• [Exercise details] From the records below, copy out exactly the lines from the one containing "In the lab, unstrained" to the one containing "Q: What does PBEsol give for tetragonal", both included. Add nothing else.

(Provided information Opens)

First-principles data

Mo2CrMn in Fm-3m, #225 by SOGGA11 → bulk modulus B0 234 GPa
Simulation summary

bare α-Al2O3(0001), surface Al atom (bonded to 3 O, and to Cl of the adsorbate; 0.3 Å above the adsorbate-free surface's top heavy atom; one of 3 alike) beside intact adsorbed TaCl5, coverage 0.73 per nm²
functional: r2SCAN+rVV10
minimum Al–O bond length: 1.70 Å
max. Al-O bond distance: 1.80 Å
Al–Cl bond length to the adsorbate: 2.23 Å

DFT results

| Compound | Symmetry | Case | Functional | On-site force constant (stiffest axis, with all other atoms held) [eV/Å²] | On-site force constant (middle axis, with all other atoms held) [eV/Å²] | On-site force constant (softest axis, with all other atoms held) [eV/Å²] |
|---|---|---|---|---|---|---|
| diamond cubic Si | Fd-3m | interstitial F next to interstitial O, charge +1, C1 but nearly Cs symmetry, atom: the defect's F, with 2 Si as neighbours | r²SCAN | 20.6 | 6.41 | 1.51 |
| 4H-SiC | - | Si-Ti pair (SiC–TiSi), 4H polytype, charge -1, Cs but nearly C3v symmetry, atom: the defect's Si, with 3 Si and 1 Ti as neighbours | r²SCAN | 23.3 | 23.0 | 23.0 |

(Provided information Closes)
(Provided information Opens)

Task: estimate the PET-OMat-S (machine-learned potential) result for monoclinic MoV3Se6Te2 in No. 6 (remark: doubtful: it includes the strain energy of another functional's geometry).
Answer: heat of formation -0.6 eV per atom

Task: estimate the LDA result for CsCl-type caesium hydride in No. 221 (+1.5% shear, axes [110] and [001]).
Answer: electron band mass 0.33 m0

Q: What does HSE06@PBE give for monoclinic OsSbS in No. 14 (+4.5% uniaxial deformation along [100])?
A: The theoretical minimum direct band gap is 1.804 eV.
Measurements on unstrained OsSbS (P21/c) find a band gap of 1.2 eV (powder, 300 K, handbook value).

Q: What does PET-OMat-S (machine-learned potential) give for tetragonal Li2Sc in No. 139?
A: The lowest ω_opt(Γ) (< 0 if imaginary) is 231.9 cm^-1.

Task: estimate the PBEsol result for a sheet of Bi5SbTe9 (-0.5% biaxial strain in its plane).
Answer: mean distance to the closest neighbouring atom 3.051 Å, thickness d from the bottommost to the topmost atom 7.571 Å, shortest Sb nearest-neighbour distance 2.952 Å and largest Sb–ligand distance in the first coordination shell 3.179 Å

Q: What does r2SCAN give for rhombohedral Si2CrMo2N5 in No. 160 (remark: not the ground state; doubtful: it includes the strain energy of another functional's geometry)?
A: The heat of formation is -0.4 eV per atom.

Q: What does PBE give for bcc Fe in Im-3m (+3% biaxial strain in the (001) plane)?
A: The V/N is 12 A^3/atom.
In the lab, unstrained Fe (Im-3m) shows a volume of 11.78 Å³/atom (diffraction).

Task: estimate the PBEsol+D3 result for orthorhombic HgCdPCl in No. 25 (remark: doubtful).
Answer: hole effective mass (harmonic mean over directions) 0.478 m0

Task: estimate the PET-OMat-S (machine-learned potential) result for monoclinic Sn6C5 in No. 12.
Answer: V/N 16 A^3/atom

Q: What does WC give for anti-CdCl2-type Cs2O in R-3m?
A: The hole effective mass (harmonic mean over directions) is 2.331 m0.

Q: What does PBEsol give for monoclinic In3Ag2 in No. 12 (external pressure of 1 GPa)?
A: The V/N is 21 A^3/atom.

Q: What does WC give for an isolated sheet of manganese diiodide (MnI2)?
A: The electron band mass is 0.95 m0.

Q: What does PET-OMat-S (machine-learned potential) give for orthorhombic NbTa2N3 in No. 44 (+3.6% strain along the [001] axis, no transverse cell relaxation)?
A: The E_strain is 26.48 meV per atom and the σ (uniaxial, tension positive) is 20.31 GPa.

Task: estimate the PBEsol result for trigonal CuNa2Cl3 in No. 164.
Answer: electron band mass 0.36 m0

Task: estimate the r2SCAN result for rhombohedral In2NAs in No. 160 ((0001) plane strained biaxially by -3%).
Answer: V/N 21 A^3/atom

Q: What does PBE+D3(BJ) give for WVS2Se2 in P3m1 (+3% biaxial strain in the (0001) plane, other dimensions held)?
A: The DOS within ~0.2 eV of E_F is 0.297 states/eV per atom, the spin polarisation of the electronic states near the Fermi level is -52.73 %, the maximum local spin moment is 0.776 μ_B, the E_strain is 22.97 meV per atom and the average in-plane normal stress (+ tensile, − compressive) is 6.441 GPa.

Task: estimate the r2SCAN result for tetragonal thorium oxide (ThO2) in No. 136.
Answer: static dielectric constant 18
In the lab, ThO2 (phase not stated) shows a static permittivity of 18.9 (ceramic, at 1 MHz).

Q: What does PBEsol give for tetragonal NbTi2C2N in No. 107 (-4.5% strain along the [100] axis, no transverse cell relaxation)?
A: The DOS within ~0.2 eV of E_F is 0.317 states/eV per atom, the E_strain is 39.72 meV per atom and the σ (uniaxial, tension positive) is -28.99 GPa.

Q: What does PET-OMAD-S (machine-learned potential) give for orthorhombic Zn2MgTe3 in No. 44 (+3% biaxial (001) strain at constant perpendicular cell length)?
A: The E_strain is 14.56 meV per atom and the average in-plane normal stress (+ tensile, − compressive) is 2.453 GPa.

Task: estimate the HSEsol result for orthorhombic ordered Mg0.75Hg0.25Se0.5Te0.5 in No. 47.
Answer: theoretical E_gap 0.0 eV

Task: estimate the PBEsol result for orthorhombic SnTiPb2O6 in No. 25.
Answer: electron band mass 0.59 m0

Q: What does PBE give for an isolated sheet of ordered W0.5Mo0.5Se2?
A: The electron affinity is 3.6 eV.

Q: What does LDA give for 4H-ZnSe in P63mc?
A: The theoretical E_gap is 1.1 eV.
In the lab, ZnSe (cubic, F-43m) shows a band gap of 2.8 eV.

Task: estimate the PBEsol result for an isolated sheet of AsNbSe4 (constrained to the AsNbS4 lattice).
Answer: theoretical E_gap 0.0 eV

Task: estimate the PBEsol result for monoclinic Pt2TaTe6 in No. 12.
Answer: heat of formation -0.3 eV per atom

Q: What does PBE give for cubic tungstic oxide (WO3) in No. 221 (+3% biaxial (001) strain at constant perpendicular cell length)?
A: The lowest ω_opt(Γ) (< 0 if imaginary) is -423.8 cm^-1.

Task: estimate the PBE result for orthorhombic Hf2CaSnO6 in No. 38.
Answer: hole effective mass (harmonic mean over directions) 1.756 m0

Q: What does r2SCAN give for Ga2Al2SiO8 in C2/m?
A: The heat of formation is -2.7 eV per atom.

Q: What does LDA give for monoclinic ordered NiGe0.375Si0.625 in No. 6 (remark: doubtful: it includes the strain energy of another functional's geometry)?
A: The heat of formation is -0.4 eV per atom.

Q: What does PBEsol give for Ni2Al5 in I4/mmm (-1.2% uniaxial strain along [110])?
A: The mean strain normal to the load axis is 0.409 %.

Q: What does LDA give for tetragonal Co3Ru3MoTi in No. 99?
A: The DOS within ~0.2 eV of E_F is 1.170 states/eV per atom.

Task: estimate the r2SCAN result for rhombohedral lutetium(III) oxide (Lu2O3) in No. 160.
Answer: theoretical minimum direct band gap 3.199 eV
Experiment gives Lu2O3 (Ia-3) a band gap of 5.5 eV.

(Provided information Closes)

• [Result of the task]
In the lab, unstrained Fe (Im-3m) shows a volume of 11.78 Å³/atom (diffraction).

Task: estimate the PBEsol+D3 result for orthorhombic HgCdPCl in No. 25 (remark: doubtful).
Answer: hole effective mass (harmonic mean over directions) 0.478 m0

Task: estimate the PET-OMat-S (machine-learned potential) result for monoclinic Sn6C5 in No. 12.
Answer: V/N 16 A^3/atom

Q: What does WC give for anti-CdCl2-type Cs2O in R-3m?
A: The hole effective mass (harmonic mean over directions) is 2.331 m0.

Q: What does PBEsol give for monoclinic In3Ag2 in No. 12 (external pressure of 1 GPa)?
A: The V/N is 21 A^3/atom.

Q: What does WC give for an isolated sheet of manganese diiodide (MnI2)?
A: The electron band mass is 0.95 m0.

Q: What does PET-OMat-S (machine-learned potential) give for orthorhombic NbTa2N3 in No. 44 (+3.6% strain along the [001] axis, no transverse cell relaxation)?
A: The E_strain is 26.48 meV per atom and the σ (uniaxial, tension positive) is 20.31 GPa.

Task: estimate the PBEsol result for trigonal CuNa2Cl3 in No. 164.
Answer: electron band mass 0.36 m0

Task: estimate the r2SCAN result for rhombohedral In2NAs in No. 160 ((0001) plane strained biaxially by -3%).
Answer: V/N 21 A^3/atom

Q: What does PBE+D3(BJ) give for WVS2Se2 in P3m1 (+3% biaxial strain in the (0001) plane, other dimensions held)?
A: The DOS within ~0.2 eV of E_F is 0.297 states/eV per atom, the spin polarisation of the electronic states near the Fermi level is -52.73 %, the maximum local spin moment is 0.776 μ_B, the E_strain is 22.97 meV per atom and the average in-plane normal stress (+ tensile, − compressive) is 6.441 GPa.

Task: estimate the r2SCAN result for tetragonal thorium oxide (ThO2) in No. 136.
Answer: static dielectric constant 18
In the lab, ThO2 (phase not stated) shows a static permittivity of 18.9 (ceramic, at 1 MHz).

Q: What does PBEsol give for tetragonal NbTi2C2N in No. 107 (-4.5% strain along the [100] axis, no transverse cell relaxation)?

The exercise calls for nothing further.